Three “rude and impertinent” questions about the Manti Te’o saga

Once Deadspin cracked open the case of Notre Dame linebacker
Manti Te’o’s fake dead girlfriend
, the Internet and MSM were aflutter with
discussions as they scrambled to keep up.

Perhaps the biggest bit of dickheadery came from the Boston
Globe where Jim McBride, commenting on getting his ass kicked on the story,
scoffed at Deadspin as not being a paragon of journalistic virtue.

My own take on Deadspace has been one of high-risk,
high-reward. In explaining this site to a group of young J-students from
Wisconsin, I said Deadspace was akin to former Milwaukee Brewer Russell
Branyan. He’d go 1-for-13and those 12 outs were a horrific affront to the
sport
. However, when he connected, it was like Paul Bunyan hit the ball with a
giant redwood.

In the case of the Te’o story, Deadspace has hit the ball so
hard, it hasn’t landed yet.

The questions they are now asking point to the giant holes
in Te’o’s story: A year-long relationship with a girl he never met, conflicting
reports as to a car wreck she was or wasn’t in, the lack of an obituary for her
once she died, the lack of registration records at Stanford and more.
The media
outlets that have drawn giant red circles around these inconsistencies, having
never once thought to look for them on their own.

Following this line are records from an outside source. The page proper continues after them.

We ran r2SCAN on the point defect N_S in ordered Hg0.5Cd0.5S0.5Te0.5 in R3m (1/7 substitution) and found that its substitutional energy is 3.6 eV.
We ran PBEsol on In3Al3GaP2As5 in Cm and found that its CBM effective mass is 0.07 m_e.
When the point defect I_Te (site 1 of 2) in Sn5Te6 (tin telluride) in C2/m (1/18 substitution) is calculated with HSE06, the substitutional energy is -0.6 eV.
We ran LDA on Ti3TaGa2C2 (titanium tantalum gallium carbide) in P3m1 and found that its electronic density of states near the Fermi level (within about 0.2 eV) is 0.380 states/eV per atom.
We ran r2SCAN on the point defect Va_Ag^{0} in Ba2SrAg2 intermetallic in P4/mbm (30-atom supercell) and found that its electronic density of states near the Fermi level (within about 0.4 eV) is 0.796 states/eV per atom.
When the point defect Zn_Cr in chromium antimony triselenide in Pnma (1/8 substitution) is calculated with r2SCAN+rVV10 (remark: doubtful: it includes the strain energy of another functional's geometry), the substitutional energy is 1.5 eV.
When the (100) surface of Nb2Pd intermetallic in I4/mcm (6.3 Å slab) is calculated with r2SCAN, the electronic density of states near the Fermi level (within about 0.2 eV) is 1.138 states/eV per atom.
When Sc2IrPt intermetallic in P4/mmm is calculated with r2SCAN, the mean atomic volume is 17 A^3/atom.
When the point defect Ga_i^{0} in In6GaN7 (indium gallium nitride) in Imm2 (supercell size: 28 atoms, reference: pure elements) is calculated with r2SCAN, the formation enthalpy is 4.4 eV.
We ran SCAN+rVV10 on the (001) surface of GeO2 in C2/m (10.5 Å film) (remark: doubtful: it includes the strain energy of another functional's geometry) and found that its E_surf is 0.9 J/m².
We ran BEEF-vdW on the (100) surface of V5GaAl2 intermetallic in I4/mmm (7.3 Å slab) and found that its computed energy gap is 0.0 eV.
When the point defect Va_W^{0} in WRuNi2 intermetallic in P4/mmm (32-atom supercell) is calculated with r2SCAN, the mean radial displacement of the defect's first coordination shell (positive outward) is -0.007 Å and the displacement d_max of the most displaced host atom is 0.057 Å.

Calculated properties

HSE06+D3 gives FeO4 [I-42m] (on the lattice of RuO4) an incompressibility of 4 GPa.
PBEsol predicts that KAuC2N2 [R-3m] has an incompressibility of 13 GPa.
MACE-MPA-0 (machine-learned potential) predicts that Fe2InSi [P4/mmm] has an incompressibility of 98 GPa.
PBEsol predicts that AlCu5 [P2/m] has an incompressibility of 155 GPa.
PET-OMAD-S (machine-learned potential) predicts that Pb4SnSTe4 [R-3m] has an incompressibility of 42 GPa.
HSEsol gives Nb4AlGeC2 [P-6m2] an incompressibility of 209 GPa.
r²SCAN+D3(BJ) gives ZrSnSe2Te2 [P2/m] (on the lattice of TiSnSe2Te2) an incompressibility of 44 GPa.
r2SCAN gives Nb10Sn7 [P-31m] (on the lattice of Nb10Pb7) an incompressibility of 89 GPa.
PET-MAD-S 1.6 (machine-learned potential) predicts that Ti2Se [P63/mmc] has an incompressibility of 114 GPa.
PET-OMat-S (machine-learned potential) predicts that Y3Co4As4 [Immm] has an incompressibility of 111 GPa.
Measurements on Pt (fcc, Fm-3m) find a bulk modulus of 276 GPa (298 K, annealed). CHGNet 0.3.0 (machine-learned potential) predicts that Pt [R-3m] has an incompressibility of 228 GPa.
PET-OMat-S (machine-learned potential) predicts that ordered Ag2Si0.5Ge0.5S3 [P1] has an incompressibility of 50 GPa.
SevenNet-0 (machine-learned potential) gives NaGdRuH6 [F-43m] an incompressibility of 68 GPa.
PET-OMat-S (machine-learned potential) gives Y3Ru2Au [P4/mmm] an incompressibility of 98 GPa.
rVV10 predicts that K2PdHg2Cl8 [C2/m] has an incompressibility of 20 GPa.
MACE-MPA-0 (machine-learned potential) gives CeCu2BiO2Se2 [P4mm] an incompressibility of 65 GPa.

First-principles data

According to r2SCAN molecular dynamics, one impact of a neutral 25 eV Ar atom on a-SiO2 (free OH areal density 1.4 nm⁻²) (incident along the normal, aimed at a point 0.1 Å from the middle of the widest gap between the top atoms, on a line that passes 0.78 Å from O 3.4 Å below the top and 1.48 Å from Si 3.7 Å below the top, slab at 0 K, depths below the host's highest atom, negative above it) (remark: the total energy wasn't well conserved; one trajectory, not a mean; a learned potential made the glass) has a kinetic energy of the slab (at 299.3 fs) of 8.19 eV.

According to r2SCAN-D4//PBE0-D3(BJ), the gas-phase reaction Si(OtBu)4 + HF → SiF(OtBu)3 + tBuOH (remark: not checked against measurements; the barrier from the reactants' complex may be much higher) has an activation enthalpy at 298 K (one step, from separated reactants) of 66.5 kJ/mol.

At the r2SCAN + T-matrix and Boltzmann transport level, Mg on Ga's site in zinc-blende GaAs (F-43m) (charge -1, no free-carrier scattering) (remark: this method missed its lab check on dopants that give free carriers; the defect's scattering is probably a little low) shows a lattice thermal conductivity at 300 K (1e17 defects/cm³) of 42.6 W/(m K), a lattice thermal conductivity at 300 K (1e18 defects/cm³) of 42.4 W/(m K), a lattice thermal conductivity at 300 K (1e19 defects/cm³) of 40.8 W/(m K), a lattice thermal conductivity at 300 K (1e20 defects/cm³) of 31.5 W/(m K) and a lattice thermal conductivity at 300 K (1e21 defects/cm³) of 14.8 W/(m K).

This post could go in a number of directions. We could start
with our hero-worshiping approach to athletes that has gone on for generations.
We could look into the way that we are once again seeing sports journalists
shown as “inveterate jock sniffers,”
to quote the late Hunter S. Thompson, buying whatever athletes are selling for
the most part. We could ask those“baffling” and “obvious” questionsthat only
became “baffling” and “obvious” once Deadspin pointed out the logical lapses in
Te’o’s tales. We could even look at the idea of humanity, in that most of us
have been taught it is rude and impertinent to say, “So, this dead chick… You
got a body you can show us?”

Instead, I’ll do my
best to follow Deadspin’s lead and ask three rude and impertinent questions
about this. I doubt they’ll hit the mainstream, but I think they’re areas
people have yet to actually dig into, but probably should.

1) Did the reputation
of Notre Dame and its status as both an elite school (always) and an elite
football program (historically and once and again occasionally) play a role in
everyone buying the bullshit? Even more, does it allow us to continue to buy
the “Te’o was duped” line instead of the “Te’o made it all up” line?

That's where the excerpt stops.